- Your task:
Decide whether each statement agrees with the excerpt on two-piece plungers, which precedes the listing. Reply yes or no for each and quote the exact words that settle it.
(a) The ball needs enough time to fall downhole before the sleeve is allowed to fall.
(b) In the plunger of U.S. Pat. No. 6,209,637, the pin is longer than the sleeve.
(c) In the plunger of U.S. Pat. No. 7,383,878, the head that latches in the sleeve is at the top of the mandrel.

- Selected excerpt:
==*==
Therefore, the system 10 must properly time the dropping of the ball 70 and sleeve 60 so that the ball 70 has sufficient time to fall downhole before the sleeve 60 is allowed to fall. Solutions for decoupling the ball 70 and for timing the dropping of the ball 70 and the sleeve 60 are disclosed in U.S. Pat. No. 6,467,541 and U.S. Pat. No. 6,719,060, for example. Although such schemes may be effective, what is needed is a more robust approach with less complexity.
Other two piece plunger designs are disclosed in U.S. Pat. No. 6,148,923; U.S. Pat. No. 6,209,637; U.S. Pat. No. 7,383,878; and U.S. Pat. No. 8,485,263. For example, the two-piece plunger as disclosed in U.S. Pat. No. 6,209,637 has an upper sleeve and a lower mandrel. The upper sleeve has a tubular body with a central passage. The lower mandrel is a body with a robust lower end, two centralizer sections with outward extending arms, a circular plate with slots, and a pin at the top. The pin is shorter than the sleeve and nests therein with a sealing member. In a similar configuration, the two-piece plunger as disclosed in U.S. Pat. No. 7,383,878 has an upper sleeve and a fluted lower mandrel. A short head at the top of the mandrel latches in the sleeve.
==*==
- Input data:
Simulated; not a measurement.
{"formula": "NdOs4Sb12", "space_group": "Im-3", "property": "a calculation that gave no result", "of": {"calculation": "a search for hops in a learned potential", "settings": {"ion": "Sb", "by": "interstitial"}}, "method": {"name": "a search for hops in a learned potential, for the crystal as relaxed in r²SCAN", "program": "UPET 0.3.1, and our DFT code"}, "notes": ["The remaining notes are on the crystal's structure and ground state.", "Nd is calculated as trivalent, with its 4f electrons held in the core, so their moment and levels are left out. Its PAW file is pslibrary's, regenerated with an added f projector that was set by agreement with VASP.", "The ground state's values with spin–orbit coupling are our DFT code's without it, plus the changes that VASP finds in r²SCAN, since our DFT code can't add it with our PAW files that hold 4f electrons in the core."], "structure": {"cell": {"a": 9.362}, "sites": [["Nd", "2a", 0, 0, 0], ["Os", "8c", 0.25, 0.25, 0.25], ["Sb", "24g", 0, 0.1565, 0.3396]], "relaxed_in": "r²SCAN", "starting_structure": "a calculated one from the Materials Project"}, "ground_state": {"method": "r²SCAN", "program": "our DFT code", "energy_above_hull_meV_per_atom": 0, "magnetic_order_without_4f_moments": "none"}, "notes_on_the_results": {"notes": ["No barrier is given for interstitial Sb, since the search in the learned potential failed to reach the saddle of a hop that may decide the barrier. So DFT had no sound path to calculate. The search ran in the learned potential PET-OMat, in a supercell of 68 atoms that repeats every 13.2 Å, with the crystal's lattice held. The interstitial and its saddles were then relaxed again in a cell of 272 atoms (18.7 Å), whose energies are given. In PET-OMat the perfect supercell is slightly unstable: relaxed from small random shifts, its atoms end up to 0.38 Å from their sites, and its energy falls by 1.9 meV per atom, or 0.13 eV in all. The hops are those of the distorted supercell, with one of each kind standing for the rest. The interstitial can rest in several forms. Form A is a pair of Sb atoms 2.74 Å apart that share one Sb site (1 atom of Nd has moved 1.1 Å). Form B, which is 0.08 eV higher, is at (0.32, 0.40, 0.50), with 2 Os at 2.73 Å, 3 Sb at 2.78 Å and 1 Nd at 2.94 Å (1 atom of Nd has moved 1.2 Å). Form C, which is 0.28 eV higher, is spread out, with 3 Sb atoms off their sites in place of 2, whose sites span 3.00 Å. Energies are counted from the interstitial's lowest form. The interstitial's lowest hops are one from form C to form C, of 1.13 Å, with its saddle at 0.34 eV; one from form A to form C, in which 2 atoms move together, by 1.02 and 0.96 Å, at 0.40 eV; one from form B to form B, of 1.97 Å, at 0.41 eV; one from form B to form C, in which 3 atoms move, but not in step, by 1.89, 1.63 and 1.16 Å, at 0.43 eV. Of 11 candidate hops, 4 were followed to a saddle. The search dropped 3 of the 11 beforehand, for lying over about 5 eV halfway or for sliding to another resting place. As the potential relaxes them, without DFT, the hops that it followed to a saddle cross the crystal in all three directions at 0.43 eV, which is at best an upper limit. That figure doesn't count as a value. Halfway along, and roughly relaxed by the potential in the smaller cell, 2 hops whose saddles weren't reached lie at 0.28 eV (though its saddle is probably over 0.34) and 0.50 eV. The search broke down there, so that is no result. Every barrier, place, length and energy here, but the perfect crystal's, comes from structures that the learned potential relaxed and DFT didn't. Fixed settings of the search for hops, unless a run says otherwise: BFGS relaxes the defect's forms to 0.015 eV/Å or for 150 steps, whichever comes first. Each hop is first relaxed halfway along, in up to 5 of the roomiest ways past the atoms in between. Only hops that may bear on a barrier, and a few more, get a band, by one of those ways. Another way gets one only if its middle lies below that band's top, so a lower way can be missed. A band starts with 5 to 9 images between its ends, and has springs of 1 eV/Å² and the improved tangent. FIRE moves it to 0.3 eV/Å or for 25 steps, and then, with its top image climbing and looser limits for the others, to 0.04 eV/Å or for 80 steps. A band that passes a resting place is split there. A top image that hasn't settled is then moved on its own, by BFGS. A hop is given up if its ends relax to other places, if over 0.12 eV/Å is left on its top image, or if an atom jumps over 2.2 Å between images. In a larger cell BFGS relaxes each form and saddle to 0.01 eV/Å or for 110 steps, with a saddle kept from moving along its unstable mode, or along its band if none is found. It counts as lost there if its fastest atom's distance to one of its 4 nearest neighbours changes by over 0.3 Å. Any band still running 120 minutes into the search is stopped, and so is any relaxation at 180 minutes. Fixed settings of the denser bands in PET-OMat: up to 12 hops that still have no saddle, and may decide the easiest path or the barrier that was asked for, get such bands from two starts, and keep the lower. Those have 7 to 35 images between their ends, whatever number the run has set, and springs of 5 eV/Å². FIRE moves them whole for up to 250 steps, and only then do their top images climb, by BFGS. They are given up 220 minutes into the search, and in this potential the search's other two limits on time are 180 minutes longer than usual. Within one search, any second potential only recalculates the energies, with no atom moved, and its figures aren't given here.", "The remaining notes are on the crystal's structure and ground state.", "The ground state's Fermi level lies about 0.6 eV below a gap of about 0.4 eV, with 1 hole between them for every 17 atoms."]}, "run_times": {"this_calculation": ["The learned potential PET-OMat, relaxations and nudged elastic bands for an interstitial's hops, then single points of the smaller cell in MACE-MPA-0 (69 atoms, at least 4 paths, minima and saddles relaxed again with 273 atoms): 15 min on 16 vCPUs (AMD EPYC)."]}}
==*==
- Solution below:
(a) Yes: "the ball 70 has sufficient time to fall downhole before the sleeve 60 is allowed to fall"
(b) No: "The pin is shorter than the sleeve"
(c) Yes: "A short head at the top of the mandrel latches in the sleeve."